| I like to put it this way: The automobile, at least insofar as it impacts the urban landscape, is only incidentally about transportation. It's really about leverage in real estate markets. I think there's a tie-in between suburban sprawl and the explosion of the middle class. It allowed middle earners to escape the urban "law of rent." https://en.wikipedia.org/wiki/Law_of_rent This is really what led me to stop being an unreserved advocate for urbanism. The dark side of urbanism is that nobody but the property owners can accumulate wealth. Tangent but: I also see a hidden legacy of racism here that probably still impacts black net worth in the USA. Early suburbs, before the civil rights act (which the right still hates) and similar laws, were often red-lined. This probably did a double whammy. On one hand, blacks were prohibited from participating in the automobile-driven escape to affordable home ownership, and the exodus from the cities probably tanked that home equity some of them might have had there. I'm not at all the first person to point this out, but it's something people forget about. Of course now the suburbs are getting unaffordable, so now everyone's on the Titanic arguing about deck chairs. In the long term the automobile can't keep driving sprawl forever. The law of rent catches up. |
Suburbs not only aren't required for this, requiring them to be suburbs actually makes it worse.

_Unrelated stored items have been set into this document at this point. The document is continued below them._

Relaxed structures from a DFT study of an adlayer of atomic P on Si-terminated tetragonal MoSi2(112)

They can include metastable forms and reference structures, such as a clean host or a free molecule. Learned potentials proposed many of the starting structures, and made any amorphous part.

A slab (Mo24PSi60), relaxed in rev-vdW-DF2 with the first 48 atoms held:
85
Lattice="12.8556 0 0 -3.222 9.6417 0 0 0 25" pbc="T T F"
Si 3.178 3.18 6
Si 9.606 3.18 6
Si -0.039 6.394 6
Si 6.389 6.394 6
Si 3.172 9.608 6
Si 9.6 9.608 6
Si 5.609 2.397 6.673
Si 12.036 2.397 6.673
Si 2.392 5.611 6.673
Si 8.82 5.611 6.673
Si -0.825 8.825 6.673
Si 5.603 8.825 6.673
Mo 1.581 1.583 7.321
Mo 8.009 1.583 7.321
Mo 4.793 4.797 7.321
Mo 11.22 4.797 7.321
Mo 1.576 8.011 7.321
Mo 8.004 8.011 7.321
Si 3.982 0.769 7.968
Si 10.41 0.769 7.968
Si 0.765 3.983 7.968
Si 7.193 3.983 7.968
Si 3.977 7.197 7.968
Si 10.404 7.197 7.968
Si 3.196 3.199 8.641
Si 9.624 3.199 8.641
Si -0.02 6.413 8.641
Si 6.407 6.413 8.641
Si 3.191 9.627 8.641
Si 9.619 9.627 8.641
Mo 5.597 2.385 9.289
Mo 12.024 2.385 9.289
Mo 2.38 5.599 9.289
Mo 8.808 5.599 9.289
Mo -0.836 8.813 9.289
Mo 5.591 8.813 9.289
Si 1.57 1.571 9.937
Si 7.997 1.571 9.937
Si 4.781 4.785 9.937
Si 11.209 4.785 9.937
Si 1.564 7.999 9.937
Si 7.992 7.999 9.937
Si 4 0.787 10.609
Si 10.428 0.787 10.609
Si 0.784 4.001 10.609
Si 7.212 4.001 10.609
Si 3.995 7.215 10.609
Si 10.423 7.215 10.609
Mo 3.192 3.19 11.276
Mo 9.615 3.195 11.271
Mo -0.015 6.402 11.323
Mo 6.397 6.403 11.256
Mo 3.177 9.616 11.267
Mo 9.604 9.622 11.256
Si 12.048 2.388 11.831
Si 5.603 8.833 11.844
Si 5.606 2.392 11.854
Si 2.384 5.612 11.919
Si 8.822 5.607 11.853
Si -0.821 8.829 11.857
Si 4.823 4.801 12.628
Si 1.562 1.599 12.706
Si 8.004 1.578 12.719
Si 11.201 4.813 12.724
Si 1.6 8.032 12.706
Si 7.977 8.012 12.713
Mo 4.017 0.809 13.17
Mo 10.437 0.802 13.17
Mo 0.807 3.997 13.199
Mo 7.223 4.029 13.178
Mo 4.032 7.236 13.16
Mo 10.413 7.252 13.157
Si 12.776 0.016 13.848
Si 3.201 3.162 13.872
Si 9.556 3.234 13.872
Si 6.357 6.406 13.857
Si -0.162 6.543 13.9
Si 3.184 9.597 13.865
Si 5.74 2.359 14.339
Si 11.885 2.609 14.28
Si 8.722 5.839 14.346
Si 5.635 8.88 14.327
Si -0.993 9.106 14.345
Si 2.744 5.476 14.439
P 0.76 5.306 15.471

A slab (Mo24PSi60), relaxed in rev-vdW-DF2 with the first 48 atoms held:
85
Lattice="12.8556 0 0 -3.222 9.6417 0 0 0 25" pbc="T T F"
Si 3.178 3.18 6
Si 9.606 3.18 6
Si -0.039 6.394 6
Si 6.389 6.394 6
Si 3.172 9.608 6
Si 9.6 9.608 6
Si 5.609 2.397 6.673
Si 12.036 2.397 6.673
Si 2.392 5.611 6.673
Si 8.82 5.611 6.673
Si -0.825 8.825 6.673
Si 5.603 8.825 6.673
Mo 1.581 1.583 7.321
Mo 8.009 1.583 7.321
Mo 4.793 4.797 7.321
Mo 11.22 4.797 7.321
Mo 1.576 8.011 7.321
Mo 8.004 8.011 7.321
Si 3.982 0.769 7.968
Si 10.41 0.769 7.968
Si 0.765 3.983 7.968
Si 7.193 3.983 7.968
Si 3.977 7.197 7.968
Si 10.404 7.197 7.968
Si 3.196 3.199 8.641
Si 9.624 3.199 8.641
Si -0.02 6.413 8.641
Si 6.407 6.413 8.641
Si 3.191 9.627 8.641
Si 9.619 9.627 8.641
Mo 5.597 2.385 9.289
Mo 12.024 2.385 9.289
Mo 2.38 5.599 9.289
Mo 8.808 5.599 9.289
Mo -0.836 8.813 9.289
Mo 5.591 8.813 9.289
Si 1.57 1.571 9.937
Si 7.997 1.571 9.937
Si 4.781 4.785 9.937
Si 11.209 4.785 9.937
Si 1.564 7.999 9.937
Si 7.992 7.999 9.937
Si 4 0.787 10.609
Si 10.428 0.787 10.609
Si 0.784 4.001 10.609
Si 7.212 4.001 10.609
Si 3.995 7.215 10.609
Si 10.423 7.215 10.609
Mo 3.185 3.187 11.267
Mo 9.629 3.194 11.285
Mo -0.02 6.396 11.284
Mo 6.399 6.413 11.293
Mo 3.18 9.618 11.273
Mo 9.604 9.62 11.264
Si 5.601 2.4 11.854
Si 12.039 2.389 11.869
Si 2.383 5.616 11.862
Si 8.826 5.598 11.865
Si -0.843 8.829 11.854
Si 5.609 8.823 11.858
Si 11.25 4.766 12.595
Si 1.587 1.55 12.718
Si 7.991 1.567 12.69
Si 4.782 4.772 12.708
Si 1.599 8.008 12.685
Si 7.998 8.034 12.683
Mo -2.405 7.204 13.14
Mo 4.025 0.815 13.179
Mo 10.461 0.818 13.189
Mo 0.819 4.011 13.166
Mo 7.221 4.007 13.154
Mo 4.004 7.246 13.184
Si 3.207 3.144 13.865
Si 9.56 3.178 13.875
Si 0 6.337 13.914
Si 6.301 6.41 13.883
Si 9.655 9.515 13.883
Si 3.168 9.619 13.874
Si -0.457 2.191 14.349
Si 8.583 5.901 14.344
Si -0.534 8.68 14.323
Si 5.744 2.404 14.352
Si 2.65 5.482 14.353
Si 5.561 9.023 14.35
P 10.675 5.253 14.996

A slab (Mo24P3Si60), relaxed in rev-vdW-DF2 with the first 48 atoms held:
87
Lattice="12.8556 0 0 -3.222 9.6417 0 0 0 25" pbc="T T F"
Si 3.178 3.18 6
Si 9.606 3.18 6
Si -0.039 6.394 6
Si 6.389 6.394 6
Si 3.172 9.608 6
Si 9.6 9.608 6
Si 5.609 2.397 6.673
Si 12.036 2.397 6.673
Si 2.392 5.611 6.673
Si 8.82 5.611 6.673
Si -0.825 8.825 6.673
Si 5.603 8.825 6.673
Mo 1.581 1.583 7.321
Mo 8.009 1.583 7.321
Mo 4.793 4.797 7.321
Mo 11.22 4.797 7.321
Mo 1.576 8.011 7.321
Mo 8.004 8.011 7.321
Si 3.982 0.769 7.968
Si 10.41 0.769 7.968
Si 0.765 3.983 7.968
Si 7.193 3.983 7.968
Si 3.977 7.197 7.968
Si 10.404 7.197 7.968
Si 3.196 3.199 8.641
Si 9.624 3.199 8.641
Si -0.02 6.413 8.641
Si 6.407 6.413 8.641
Si 3.191 9.627 8.641
Si 9.619 9.627 8.641
Mo 5.597 2.385 9.289
Mo 12.024 2.385 9.289
Mo 2.38 5.599 9.289
Mo 8.808 5.599 9.289
Mo -0.836 8.813 9.289
Mo 5.591 8.813 9.289
Si 1.57 1.571 9.937
Si 7.997 1.571 9.937
Si 4.781 4.785 9.937
Si 11.209 4.785 9.937
Si 1.564 7.999 9.937
Si 7.992 7.999 9.937
Si 4 0.787 10.609
Si 10.428 0.787 10.609
Si 0.784 4.001 10.609
Si 7.212 4.001 10.609
Si 3.995 7.215 10.609
Si 10.423 7.215 10.609
Mo 3.188 3.195 11.263
Mo 9.624 3.189 11.325
Mo -0.021 6.403 11.325
Mo 6.399 6.409 11.263
Mo 3.19 9.617 11.325
Mo 9.61 9.623 11.263
Si 5.613 2.392 11.861
Si 12.025 2.402 11.905
Si 2.381 5.615 11.905
Si 8.824 5.606 11.861
Si -0.82 8.819 11.861
Si 5.592 8.829 11.906
Si 1.585 1.609 12.598
Si 4.796 4.823 12.598
Si 8.007 8.037 12.598
Si 8.024 1.592 12.717
Si 11.235 4.805 12.717
Si 1.59 8.019 12.717
Mo 3.986 0.829 13.169
Mo 10.459 0.773 13.185
Mo 0.815 3.987 13.185
Mo 7.197 4.043 13.169
Mo 4.026 7.201 13.185
Mo 10.408 7.257 13.169
Si 6.284 0.101 13.91
Si 3.154 3.182 13.862
Si 9.495 3.314 13.911
Si 6.366 6.397 13.862
Si -0.15 6.529 13.911
Si 9.577 9.61 13.862
Si -0.548 2.295 14.427
Si 5.505 2.608 14.362
Si 2.663 5.51 14.427
Si 8.716 5.822 14.362
Si 5.873 8.723 14.428
Si -0.929 9.036 14.363
P 10.364 2.048 15.495
P 0.719 5.262 15.495
P 3.929 8.476 15.495

A slab (Mo24P3Si60), relaxed in rev-vdW-DF2 with the first 48 atoms held:
87
Lattice="12.8556 0 0 -3.222 9.6417 0 0 0 25" pbc="T T F"
Si 3.178 3.18 6
Si 9.606 3.18 6
Si -0.039 6.394 6
Si 6.389 6.394 6
Si 3.172 9.608 6
Si 9.6 9.608 6
Si 5.609 2.397 6.673
Si 12.036 2.397 6.673
Si 2.392 5.611 6.673
Si 8.82 5.611 6.673
Si -0.825 8.825 6.673
Si 5.603 8.825 6.673
Mo 1.581 1.583 7.321
Mo 8.009 1.583 7.321
Mo 4.793 4.797 7.321
Mo 11.22 4.797 7.321
Mo 1.576 8.011 7.321
Mo 8.004 8.011 7.321
Si 3.982 0.769 7.968
Si 10.41 0.769 7.968
Si 0.765 3.983 7.968
Si 7.193 3.983 7.968
Si 3.977 7.197 7.968
Si 10.404 7.197 7.968
Si 3.196 3.199 8.641
Si 9.624 3.199 8.641
Si -0.02 6.413 8.641
Si 6.407 6.413 8.641
Si 3.191 9.627 8.641
Si 9.619 9.627 8.641
Mo 5.597 2.385 9.289
Mo 12.024 2.385 9.289
Mo 2.38 5.599 9.289
Mo 8.808 5.599 9.289
Mo -0.836 8.813 9.289
Mo 5.591 8.813 9.289
Si 1.57 1.571 9.937
Si 7.997 1.571 9.937
Si 4.781 4.785 9.937
Si 11.209 4.785 9.937
Si 1.564 7.999 9.937
Si 7.992 7.999 9.937
Si 4 0.787 10.609
Si 10.428 0.787 10.609
Si 0.784 4.001 10.609
Si 7.212 4.001 10.609
Si 3.995 7.215 10.609
Si 10.423 7.215 10.609
Mo 3.189 3.188 11.277
Mo 9.614 3.198 11.323
Mo -0.014 6.403 11.331
Mo 6.405 6.4 11.258
Mo 3.176 9.63 11.329
Mo 9.608 9.624 11.254
Si -0.817 8.83 11.84
Si 5.605 2.378 11.909
Si 12.036 2.4 11.86
Si 2.379 5.605 11.914
Si 8.823 5.599 11.905
Si 5.598 8.837 11.851
Si 1.586 1.598 12.649
Si 4.829 4.808 12.555
Si 8.007 8.016 12.591
Si 8.014 1.601 12.707
Si 11.221 4.817 12.717
Si 1.6 8.015 12.703
Mo 10.404 7.262 13.15
Mo 3.983 0.803 13.219
Mo 10.451 0.77 13.161
Mo 0.812 3.998 13.215
Mo 7.195 4.036 13.183
Mo 4.057 7.199 13.152
Si 9.753 3.077 13.914
Si 3.176 3.185 13.88
Si 6.398 6.372 13.863
Si -0.174 6.516 13.917
Si 3.29 9.465 13.919
Si 9.56 9.589 13.854
Si 5.803 8.72 14.338
Si -0.972 9.003 14.308
Si -0.625 2.262 14.362
Si 5.512 2.692 14.434
Si 8.732 5.901 14.45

Suppose you have 1000 parcels of land and you need 3000 housing units. Obviously you need an average of three units per parcel. If 950 of the parcels are zoned to allow only one unit, the remaining 50 parcels then need to have an average of 41 units each.
Those parcels then become dramatically more expensive because they're the only place additional units can be added. Rents then have to rise to reflect the higher costs. Worse, some of those parcels already have e.g. 30 units but the cost of demolishing a perfectly good 30-unit building to build a slightly larger one is prohibitive, so now there is a shortfall and even the one-unit-per-parcel land ends up with higher rents.